2. Be strategic with pricing
An increase in overhead costs could inevitably lead to an increase in the pricing of your items. Instead of increasing the price of everything you produce, be more strategic with your new pricing model. Base new pricing on what similar products are selling for in the market, and differentiate your product as a superior one that’s worth the extra cost.
Read more: How to Determine Pricing for Your Business
3. Budget for the expense
Part of preparing includes budgeting for this expense. Calculate the effects of the increase both financially and otherwise, for example, in layoffs or workforce restructuring considerations.
Look at what you are paying others in your organization. With a federal minimum wage increase, your lowest-paid employees might experience a pay increase that puts them right at or only slightly under the staff members who have been through promotions and raises or have put in more time at the company. In other words, a minimum wage increase may also put you in a position of needing to provide raises to other employees out of fairness to them.
Prepare accordingly for a change of this nature, and you likely won’t have to pivot at the last minute when the new minimum wage rolls out. Plus, your employees will appreciate your forthrightness and concern about the status of their pay to implement a plan as a preparatory measure.
Frequently asked questions about raising the minimum wage
Which state has the highest minimum wage?
Though the District of Columbia already has a minimum wage of $15, it’s not a state. California is the state with the highest minimum wage at $14 per hour.
What are the effects of a $15 minimum wage?

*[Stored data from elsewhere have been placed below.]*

Computed values

formula	space group	case	method	remark	result	lab value
Bi₂BaO₆	#162	start: r²SCAN	G0W0@r2SCAN	-	lowest direct E_g^QP (G0W0 from r2SCAN) 3.24 eV; difference between the direct and fundamental band gaps (G0W0 from r2SCAN) 0.07 eV	optical gap 2.6 eV (diffuse reflectance)
Zr₅N₂	#15	(100) facet	DFT (r2SCAN)	on the first side of (100), next to Zr	energy of dissociatively adsorbed H₂O with adjacent fragments, using the r²SCAN functional -3.82 eV	-
wurtzite-stannite MgCu₂SiS₄	-	-	r2SCAN+rVV10	-	E_form -0.85 eV atom⁻¹	-
Al₃Ir₂Li₃	#160	-	DFT (r2SCAN)	-	E_form -0.66 eV atom⁻¹	-
AlInP₂	#115	vanadium atom occupying an In lattice site	the study of a defect in HSE06 (with r2SCAN's lattice and size correction)	-	HSE06 defect acceptor level above the VBM 1.66 eV; distance of the deepest charge transition level from the closer band edge, calculated with HSE06 0.62 eV	-
PdSe (palladium monoselenide)	#84	(120) facet	r2SCAN+rVV10	-	surface energy 0.93 J/m^2	-
YRb₃F₆	#139	-	r2SCAN+U ΔSCF, scaled to measurement	-	predicted lowest Ce³⁺ 4f → 5d excitation energy 4.08 eV	-
PrTa3O9	P21/m	-	hybrid DFT (HSE06)	4f levels left out	calculated VBM–CBM gap 4.75 eV	-
double perovskite CaBa₂TeO₆	-	-	DFT (r2SCAN)	-	calculated VBM–CBM gap 4.17 eV	-
orthorhombic magnesium germanium nitride	#33	-	evGW0	-	calculated VBM–CBM gap 4.79 eV	MgGeN2 (Pna21): band gap 4.28 eV (film, optical transmittance)
Al₂₄Sr₁₆O₄₈TeSe₃	#216	-	DFT (r2SCAN)	-	cell volume per atom 17.7 Å^3/atom	-
Zn₂CdMgO₄	#31	(210) facet	DFT (r2SCAN)	-	surface energy 1.11 J/m^2	-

According to the Congressional Budget Office, a minimum wage of $15 per hour raises wages for 17 million workers and reduces unemployment by about 1%. They also state that it would help small businesses by increasing consumer spending and by improving worker productivity and customer satisfaction.
Is there a difference between minimum wage and living wage?
Yes. The minimum wage is the minimum employers must pay workers. The living wage is the money workers need to earn to cover the basic costs of living in a given area, such as food and shelter. In many cases, the minimum wage may not be enough to be considered a living wage.